‘The Silmarillion’ TV Series: HBO Should Adapt ‘The Silmarillion’ After ‘Game Of Thrones’

The Silmarillion is J.R.R. Tolkien’s masterwork, an incredibly complex and detailed work on the history of Middle Earth from its creation through the end of the First Age. Like the Song of Ice and Fire series once was, The Silmarillion is famously unfilmable, often for good reasons. Nevertheless, Lord of the Rings fans have hoped for years that we’d get a movie out of The Silmarillion. But those fans should adjust their hopes… and wish for a Silmarillion TV show from HBO instead.

HBO Should Adapt The Silmarillion After Game Of Thrones

"The Silmarillion" may not have wizards, but it does have dragons in great abundance. More even than "Game of Thrones"! (Image: Warner Bros.)
"The Silmarillion" may not have wizards, but it does have dragons in great abundance. More even than "Game of Thrones"! (Image: Warner Bros.)

A Song of Ice and Fire was considered unfilmable—by George R.R. Martin no less—because it simply had far too many characters, too many battles and too much scope. The Silmarillion is like that too, and more than that, the bulk of the narrative covers a span of five centuries. The plot isn’t as nuanced as Game of Thrones, and the characters are harder to relate to. Most of them are thousand-year-old Elves. There are no hobbits and precious few Men to speak of. Still, characters are more gray than in Lord of the Rings. The heroes, the Sons of Fëanor, are pretty villainous themselves, and even the Dark Lord Morgoth—of whom Sauron was but a lieutenant—is more of an actual character than the nameless evil force that Sauron is.
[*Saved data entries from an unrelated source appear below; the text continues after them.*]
Properties predicted by machine learning for real and hypothetical materials (not simulated directly):

[ML-r²SCAN] crystalline Ti3HfN4 deposited on amorphous HfSiO4, interfacial oxygen 7 nm⁻² (remark: a learned potential made the glass; this method failed a lab check): EWF = 5.61 eV
[ML-r²SCAN] crystalline Au3Cu deposited on amorphous Al2O3 (remark: a learned potential made the glass; this method failed a lab check): EWF = 5.05 eV
[ML-r²SCAN] TiZn deposited on amorphous Al2O3 (remark: a learned potential made the glass; this method failed a lab check): EWF = 3.85 eV
[ML-r²SCAN] Al3Au on amorphous HfSiO4 (remark: a learned potential made the glass; this method failed a lab check): EWF = 3.91 eV
[ML-r²SCAN] PdPt deposited on amorphous SiO2 (remark: a learned potential made the glass; this method failed a lab check): EWF = 4.87 eV
[ML-r²SCAN] Sn3Ru deposited on amorphous ZrO2, interfacial oxygen 2 nm⁻² (remark: a learned potential made the glass; this method failed a lab check): EWF = 4.46 eV
[ML-r²SCAN] IrHf deposited on amorphous Al2O3 (remark: a learned potential made the glass; this method failed a lab check): EWF = 3.89 eV
[ML-r²SCAN] NiZr deposited on amorphous HfO2 (remark: a learned potential made the glass; this method failed a lab check): EWF = 3.56 eV
[ML-r²SCAN] largely disordered LaW on amorphous Al2O3 (remark: a learned potential made the glass; this method failed a lab check): EWF = 3.20 eV
[ML-r²SCAN] Tc3Ir deposited on amorphous HfSiO4, interfacial oxygen 2 nm⁻² (remark: a learned potential made the glass; this method failed a lab check): EWF = 4.75 eV
[ML-r²SCAN] Cu3Hf deposited on amorphous SiO2 (remark: a learned potential made the glass; this method failed a lab check): EWF = 4.00 eV
[ML-r²SCAN] Cd3Ti on amorphous ZrO2 (remark: a learned potential made the glass; this method failed a lab check): EWF = 3.76 eV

## Li2 Mo1 O8 P1 Tb1 (Ibca, no. 73)
ML-r2SCAN shifted to the HSE06 gap results
onset of direct absorption at 1 per μm: 5.78 eV

## Nd4 O13 Se3 Sm6 (Aea2, no. 41), at 300 K
ML-r²SCAN results
tunnelling percent of conductivity: 10.2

Formula & Symmetry & Method & WF [eV] \\
\hline
LaCu2P2(10-13) surface & P-3m1, no. 164 & ML-r²SCAN & 4.24 \\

Bi(0001) on Sr-ended SrHfO3(010) (orthorhombic perovskite structure)
functional: ML-r2SCAN+rVV10 with HSE06 band edges
n-type Schottky barrier: 3.57 eV

MgO(001)–Tl(0001) interface
functional: ML-r2SCAN+rVV10 with HSE06 band edges
n-type Schottky barrier: 3.42 eV

SrSnO3(001)–Tl(0001) interface
functional: ML-r2SCAN+rVV10 with HSE06 band edges
n-type Schottky barrier: 0.29 eV

YF3(001)–Sn(100) interface
functional: ML-r2SCAN+rVV10 with HSE06 band edges
n-type Schottky barrier: 4.36 eV

Rh(111) on Y2SiO5(−111) (X2 oxyorthosilicate structure)
functional: ML-r2SCAN+rVV10 with HSE06 band edges
n-type Schottky barrier: 3.38 eV

baddeleyite-type HfO2(−111)–Re(0001) interface
functional: ML-r2SCAN+rVV10 with HSE06 band edges
n-type Schottky barrier: 2.03 eV

LaAlO3(10−10)–Ga(010) interface
functional: ML-r2SCAN+rVV10 with HSE06 band edges
n-type Schottky barrier: 1.72 eV

SnO2(101)–Rh(001) interface
functional: ML-r2SCAN+rVV10 with HSE06 band edges
n-type Schottky barrier: 0.27 eV

Cu(001) on CaTiO3(001) (orthorhombic perovskite structure)
functional: ML-r2SCAN+rVV10 with HSE06 band edges
n-type Schottky barrier: 0.22 eV

Os(0001) on Si2N2O(110) (sinoite structure)
functional: ML-r2SCAN+rVV10 with HSE06 band edges
n-type Schottky barrier: 4.31 eV

LaInO3(010)–TiN(001) interface
functional: ML-r2SCAN+rVV10 with HSE06 band edges
n-type Schottky barrier: 1.00 eV

quartz-type SiO2(0001)–Ti(0001) interface
functional: ML-r2SCAN+rVV10 with HSE06 band edges
n-type Schottky barrier: 2.12 eV

BeAl2O4(101)–Cd(0001) interface
functional: ML-r2SCAN+rVV10 with HSE06 band edges
n-type Schottky barrier: 4.30 eV

LaGaO3(010)–Pd(111) interface
functional: ML-r2SCAN+rVV10 with HSE06 band edges
n-type Schottky barrier: 3.40 eV

Sr-terminated SrSnO3(010)–Pt3Sn(111) interface
functional: ML-r2SCAN+rVV10 with HSE06 band edges
n-type Schottky barrier: 0.94 eV

bixbyite-type In2O3(110)–Nb(110) interface
functional: ML-r2SCAN+rVV10 with HSE06 band edges
n-type Schottky barrier: -0.58 eV

Cd(0001) on CaO(001) (rock salt structure)
functional: ML-r2SCAN+rVV10 with HSE06 band edges
n-type Schottky barrier: 2.73 eV

MgF2(101)–CuPd(110) interface
functional: ML-r2SCAN+rVV10 with HSE06 band edges
n-type Schottky barrier: 3.60 eV

Y(0001) on BeO(10−10) (wurtzite structure)
functional: ML-r2SCAN+rVV10 with HSE06 band edges
n-type Schottky barrier: 4.17 eV

Cd(0001) on LaGaO3(010) (orthorhombic perovskite structure)
functional: ML-r2SCAN+rVV10 with HSE06 band edges
n-type Schottky barrier: 2.43 eV

KCl(001)–Ta(110) interface
functional: ML-r2SCAN+rVV10 with HSE06 band edges
n-type Schottky barrier: 1.86 eV

ZnAl2O4(001)–Sb(0001) interface
functional: ML-r2SCAN+rVV10 with HSE06 band edges
n-type Schottky barrier: 2.97 eV

Re(0001) on BeAl2O4(101) (olivine structure)
functional: ML-r2SCAN+rVV10 with HSE06 band edges
n-type Schottky barrier: 4.55 eV

Li-terminated LiAlO2(101)–Li(110) interface
functional: ML-r2SCAN+rVV10 with HSE06 band edges
n-type Schottky barrier: 1.06 eV

Li2O(110)–Ag(001) interface
functional: ML-r2SCAN+rVV10 with HSE06 band edges
n-type Schottky barrier: 3.79 eV

YAlO3(001)–TiAl(101) interface
functional: ML-r2SCAN+rVV10 with HSE06 band edges
n-type Schottky barrier: 2.85 eV

LiTaO3(11−20)–Na(110) interface
functional: ML-r2SCAN+rVV10 with HSE06 band edges
n-type Schottky barrier: 0.43 eV

TeO2(101)–W(110) interface
functional: ML-r2SCAN+rVV10 with HSE06 band edges
n-type Schottky barrier: 1.86 eV

Sc(0001) on LaGaO3(120) (orthorhombic perovskite structure)
functional: ML-r2SCAN+rVV10 with HSE06 band edges
n-type Schottky barrier: 1.45 eV

ZnO(11−20)–Re(0001) interface
functional: ML-r2SCAN+rVV10 with HSE06 band edges
n-type Schottky barrier: -0.01 eV

TiN(001) on SrO-ended SrTiO3(001) (cubic perovskite structure)
functional: ML-r2SCAN+rVV10 with HSE06 band edges
n-type Schottky barrier: 0.08 eV

Mo(110) on LaInO3(100) (orthorhombic perovskite structure)
functional: ML-r2SCAN+rVV10 with HSE06 band edges
n-type Schottky barrier: 0.76 eV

Learned estimates of DFT results for materials that may not exist (not simulated directly):

ML-r2SCAN+rVV10 run on monoclinic Cs2IrICl5 (P2/m) finished: electron mass (along c) = 5 m_e
ML-r2SCAN+rVV10 with HSE06 band edges run on cubic MgCd7Te8 (F-43m), aluminum incorporated on the magnesium sublattice, at the chemical potential limit most favorable to the defect (remark: further charges may be stable) finished: formation energy with Fermi level at valence band top (charge 0) = 0.8 eV
ML-r2SCAN run on Ca2MnIr5Si2 (P42nm) finished: reflectance (450 nm) = 50 %
ML-r2SCAN run on CuCrGaSe3 (Cm) finished: vibrational free energy (298 K) = -29 meV/atom
ML-r2SCAN with HSE06 band edges run on orthorhombic Bi2Gd4O9 (Pbam), nickel incorporated on the bismuth sublattice, at the chemical potential limit most favorable to the defect (remark: further charges may be stable) finished: formation energy with Fermi level at valence band top (charge 0) = 2.0 eV
ML-r2SCAN run on monoclinic W4MnV2 (C2/m) finished: largest atomic moment = 2.7 μB
ML-r2SCAN+rVV10 run on orthorhombic Cu3Ge3Te8Au (Aea2) finished: interband ε2 (3 eV) = 10
ML-r2SCAN run on triclinic V2Cr13 (P-1) (remark: probably metallic, and in good metals electrons carry most of the heat) finished: minimum lattice thermal conductivity = 1.3 W/(m K)
ML-r2SCAN run on monoclinic YSnF7 (P21/c) finished: longitudinal sound speed = 4.9 km/s
ML-r2SCAN run on trigonal CaGaGeH (P3m1), T = 300 K finished: isochoric heat capacity = 1.8 MJ/(m³ K)
ML-r2SCAN run on cubic LiPtGe2 (Fm-3m) finished: absorption of a small sphere in water (400 to 700 nm) = 15 μm²/μm³
ML-r2SCAN run on orthorhombic NaLaSiO4 (Pnma) finished: predicted least direct gap = 5.0 eV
{"compound": "GaAsP (P content 18.75%)/In₀.₆₂₅Al₀.₂₅Ga₀.₁₂₅As₀.₈₁₂₅P₀.₁₈₇₅ heterojunction, strained to In₀.₂₅Al₀.₇₅As (001)", "method": "ML-HSE06+SOC", "remark": "this method failed a lab check", "valence-band edge of the first layer above that of the second layer [eV]": 0.15}
{"compound": "Al-Nb-Si-O glass (cation ratio Al:Nb:Si = 45:43:12)", "method": "ML-r²SCAN with HSE06's shift", "remark": "a learned potential made the glass; this method failed a lab check", "predicted Tauc gap [eV]": 4.42}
{"compound": "RbGeIO6", "space_group": "P312", "system": "(0001) surface", "method": "ML-r2SCAN", "ionization potential (IP) [eV]": 5.03}
{"compound": "orthorhombic ZnGaTeSe", "space_group": "I212121", "method": "ML-r2SCAN+rVV10", "enthalpy of formation [eV/atom]": -0.54}
{"compound": "largely disordered SrSc in contact with amorphous ZrO2, with 7 O/nm² at the interface", "method": "ML-r2SCAN", "remark": "a learned potential made the glass; this method failed a lab check", "WF_eff [eV]": 3.46}
{"compound": "Zr-terminated SrZrO3(101)/Tl(0001) interface", "method": "ML-r2SCAN+rVV10 with HSE06 band edges", "ΦBn [eV]": 1.77}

Output of a DFT surrogate for materials that may not exist.

Calculations on amorphous Sc70Si18Sr12 oxide with ML-r²SCAN+rVV10 (remark: a learned potential made the glass) yield a volumetric mass density of 3.66 g/cm^3.
Calculations on Ga3GdPt [I4mm, tetragonal] with ML-DFT (PBEsol) yield a ρ(300 K) of 22.5 μΩ-cm.
With ML-r²SCAN+rVV10, we obtain for Al3Ca8Mg3Rh4 [P2/m, monoclinic] a shear modulus G of 20.5 GPa.
Calculations on the (103) surface of ZrPH [P4/nmm] with ML-r2SCAN meta-GGA yield a γ_surf of 1.26 J/m2.
Calculations on Pnma PrScO3(001) on R-3c Al2O3(01-12), fit 2 with ML-r²SCAN+rVV10 with HSE06 band edges (remark: 4f levels left out) yield a valence band offset (PrScO3 relative to Al2O3) of 0.36 eV.
With ML-HSE06 hybrid DFT, we obtain for AlMnRhRu [F-43m, cubic] an estimated electronic band gap of 0.00 eV.
Calculations on Mg2O8Sn3 [R-3m, rhombohedral] with ML-r2SCAN meta-GGA yield a K0 of 118 GPa.
Calculations on an AgBaSi(110) slab [Immm, orthorhombic] with ML-RPBE yield a γ_surf of 0.43 J/m2.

The Silmarillion would be an incredible successor to Game of Thrones on HBO, not least because the two would be so different. The Silmarillion is firmly set in the epic vein, in the realm of the mythic; Game of Thrones is a story of kings and princes, but has always been down to earth, even in its new epic fantasy phase. The battles in The Silmarillion are more elemental; these are wars between Elves and dragons, Balrogs, giant spiders and endless hordes of orcs, and sometimes the gods themselves intervene. But the story itself is incredibly interesting—it has the depth and complexity to carry a series, even one that’s more directly fantastical than Game of Thrones.

Could it happen? It’s not impossible. The Tolkien family still holds the film rights to The Silmarillion, and Christopher Tolkien has made it very clear that Peter Jackson isn’t getting those rights, not after the debacle of The Hobbit movies. But that doesn’t mean no one is getting them. HBO has shown itself a relatively careful steward of such properties, and it’s willing to invest in the money and talent to do such shows right.

Game of Thrones is ending in just two years, but our appetite for complex and epic fantasy won’t end with it. HBO, bring it home with the greatest epic fantasy series of all. Make The Silmarillion happen. For Gondolin!